Extract provided:
Efficient Cloud Access to ERA5¶

A full archive of ERA5 reanalysis data has been made available as a free to access public data set on AWS. To aid effiecent cloud access to this data the provider has reproduced the native netcdf variables as Zarr stores. While this is convenient for the end user the burden of processing and the cost duplicating the original data is significant.

Kerchunk¶

Kerchunk seeks to provide some middle ground to this by creating a sidecar file to go along with the native netcdf dataset. While this requires some preprocessing from the data provider, it does not require any duplicating of data. Only a single 200 MB sidecar file is neccessary to allow severless, zarr-like, access to the native Netcdf datasets.

Task item:
According to the text on cloud access to ERA5, how large is the single sidecar file that Kerchunk needs to allow zarr-like access to the native Netcdf datasets?

Information given:

Calculated properties

| compound | space group | theory | remark | E_form [eV per atom] |
|---|---|---|---|---|
| VZrS2Se2 | P-6m2 | GGA-PBEsol | doubtful: it includes the strain energy of another functional's geometry | -0.95 |
| Cu3Cr | Pm-3m | PET-OMat-S (machine-learned potential) | not the ground state | 0.24 |
| SnCaK2O4 | P2/m | SevenNet-l3i5 (machine-learned potential) | - | -1.95 |
| Pb3Sn2Si3 | Amm2 | AM05 | - | 0.34 |
| VZnBi | I4/mmm | vdW-DF-cx | doubtful: it includes the strain energy of another functional's geometry | 0.13 |
| AgY5Se8 | I-4 | PET-MAD-S 1.6 (machine-learned potential) | - | -1.94 |
| InCr2VB4 | Pmmm | SevenNet-l3i5 (machine-learned potential) | - | -0.44 |
| NbAg3SeTe3 | R3m | HSE | - | -0.42 |
| Cu2TeI6 | R-3 | r2SCAN+D3(BJ) | - | -0.37 |
| AlAg4 | R-3m | DFT-LDA | - | -0.05 |
| Pt2TaSe3Te3 | P3m1 | PET-OMat-S (machine-learned potential) | doubtful: it includes the strain energy of another functional's geometry | -0.40 |
| InGa4Sb5 | Cm | HSE | - | -0.24 |
| Co4TaCa2Si3 | P-4m2 | r²SCAN | - | -0.38 |
| Pd5Cu3 | C2/m | r²SCAN | - | -0.02 |
| LuSr2SbO6 | C2/m | r²SCAN | - | -3.00 |
| Fe5Sn | P4/mmm | PET-OMat-S (machine-learned potential) | - | 0.12 |
| GaNbHfC | P-6m2 | PET-OMat-S (machine-learned potential) | - | -0.68 |
| Al2CoFe5 | Pbam | LAK | doubtful: it includes the strain energy of another functional's geometry | -0.12 |
| AgMgPS2O2 | C2 | GGA-PBEsol | - | -1.31 |
| CaCuOS | P63mc | GGA-PBEsol | - | -1.53 |
| Na2RbAsF6 | Fm-3m | HSE | - | -2.29 |
| Cd3Hg2S3Se2 | Imm2 | vdW-DF2 | doubtful: it includes the strain energy of another functional's geometry | -0.59 |
| MnSnHfN | Cmcm | GGA-PBEsol | doubtful: it includes the strain energy of another functional's geometry | -0.13 |
| K2I3BrF2 | I4mm | r2SCAN+D3(BJ) | doubtful: it includes the strain energy of another functional's geometry | -1.60 |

First-principles data

Formula & Symmetry & Case & Method & Result \\
\hline
AlGaIn2P4 & R3m, no. 160 & - & DFT-PBE & lattice parameter a 4.051 Å; c lattice constant 39.79 Å; density 3.967 g/cm³; mean NN distance 2.430 Å \\
CuLiAgS2 & I-4m2, no. 119 & at 8 GPa & DFT-PBEsol & electronic density of states near the Fermi level (within about 0.2 eV) 0.514 states/eV per atom \\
Simulation summary

According to DFT (r2SCAN), MgTl₂Cl₄ (space group C2/m, No. 12) has an average distance between Tl and its 7 nearest neighbours of 3.263 Å.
[r2SCAN+SOC] rhombohedral BaRhCu₂ (space group No. 166), (11-20)-oriented surface, film 8.5 angstroms in thickness: electron work function = 3.21 eV
[vdW-DF3-opt2] orthorhombic Ti₇Rh (space group No. 71), (100)-oriented surface, film 4.6 angstroms in thickness: electron work function = 3.84 eV
[DFT-PBEsol] monoclinic Zr₂Ta₃Ge₄ (space group No. 14), (010)-oriented surface, film 6.9 angstroms in thickness: electron work function = 3.74 eV
[HSEsol] Mg2PtPd3 (space group Cmmm), (010) surface, 6.1 Å film: electron work function = 4.34 eV
[rev-vdW-DF2] tetragonal RuGeSi (space group No. 129), (001)-oriented surface, film 10.7 angstroms in thickness (remark: doubtful): electron work function = 4.83 eV
[HSE12s] CoAg2Cu3 (space group P-3m1), (11-20) surface, 8.0 Å film (remark: doubtful: the cells may be in different spin or electronic states, so their differences needn't come from the stated change): electron work function = 4.13 eV
[DFT-HSE06] trigonal MgLaNi₂Ga₂ (space group No. 164), (11-20)-oriented surface, film 8.4 angstroms in thickness: electron work function = 3.78 eV
[r2SCAN+SOC] hexagonal VPdS₂ (space group No. 187), (11-20)-oriented surface, film 9.2 angstroms in thickness: electron work function = 4.69 eV
[DFT-r2SCAN] monoclinic PdNi (space group No. 12), (001)-oriented surface, film 8.6 angstroms in thickness: electron work function = 4.70 eV
[DFT (LDA)] orthorhombic Mg₂Ir₃Zn₃ (space group No. 38), (010)-oriented surface, film 5.9 angstroms in thickness (remark: doubtful): electron work function = 4.77 eV
[DFT-PBEsol] Ir3Rh5 (space group P4/mmm), (110) surface, 3.8 Å film: electron work function = 5.50 eV
[DFT-HSE06] monoclinic MnNi₄Ge (space group No. 12), (100)-oriented surface, film 15.0 angstroms in thickness: electron work function = 3.93 eV
[DFT-r2SCAN] hexagonal SrMgAl₄ (space group No. 191), (10-10)-oriented surface, film 12.0 angstroms in thickness: electron work function = 4.18 eV
[HSE03] orthorhombic PdNi₂B (space group No. 63), (001)-oriented surface, film 13.3 angstroms in thickness: electron work function = 4.13 eV
[DFT-r2SCAN] orthorhombic ScHfZr₂ (space group No. 62), (001)-oriented surface, film 6.4 angstroms in thickness: electron work function = 3.20 eV
[DFT-PBEsol] tetragonal SrScPd₂Al (space group No. 119), (100)-oriented surface, film 6.4 angstroms in thickness: electron work function = 3.55 eV
[TM] W6Ag (space group R-3), (10-11) surface, 7.8 Å film: electron work function = 4.34 eV
[DFT-PBEsol] CuZnBi, point defect Se_Bi in a sheet, 1 in every 8 substituted (remark: doubtful): electron work function = 3.95 eV
[DFT-PBEsol] tetragonal MoCoNi₂Si₅ (space group No. 119), (100)-oriented surface, film 5.6 angstroms in thickness: electron work function = 4.72 eV
[DFT-r2SCAN] TiTaO₄, slab cut parallel to the (010) plane, ~11 Å thick, indexed on the ordered crystal's axes: electron work function = 4.08 eV
[DFT-HSE06] monoclinic Ti₄Mo (space group No. 11), (010)-oriented surface, film 8.7 angstroms in thickness: electron work function = 4.22 eV
[DFT-r2SCAN] La2Fe2O3S2 (space group I4/mmm), (100) surface, 5.9 Å film: electron work function = 3.18 eV
[DFT-r2SCAN] tetragonal HfNi₇As₂ (space group No. 139), (100)-oriented surface, film 5.6 angstroms in thickness: electron work function = 4.40 eV
[DFT-HSE06] Cr₂Rh₂C, slab cut parallel to the (10-11) plane, ≈9-Å-thick layer with the outermost Cr substituted by Mo, indices in the ordered crystal's lattice basis: electron work function = 4.36 eV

Answer section:
200 MB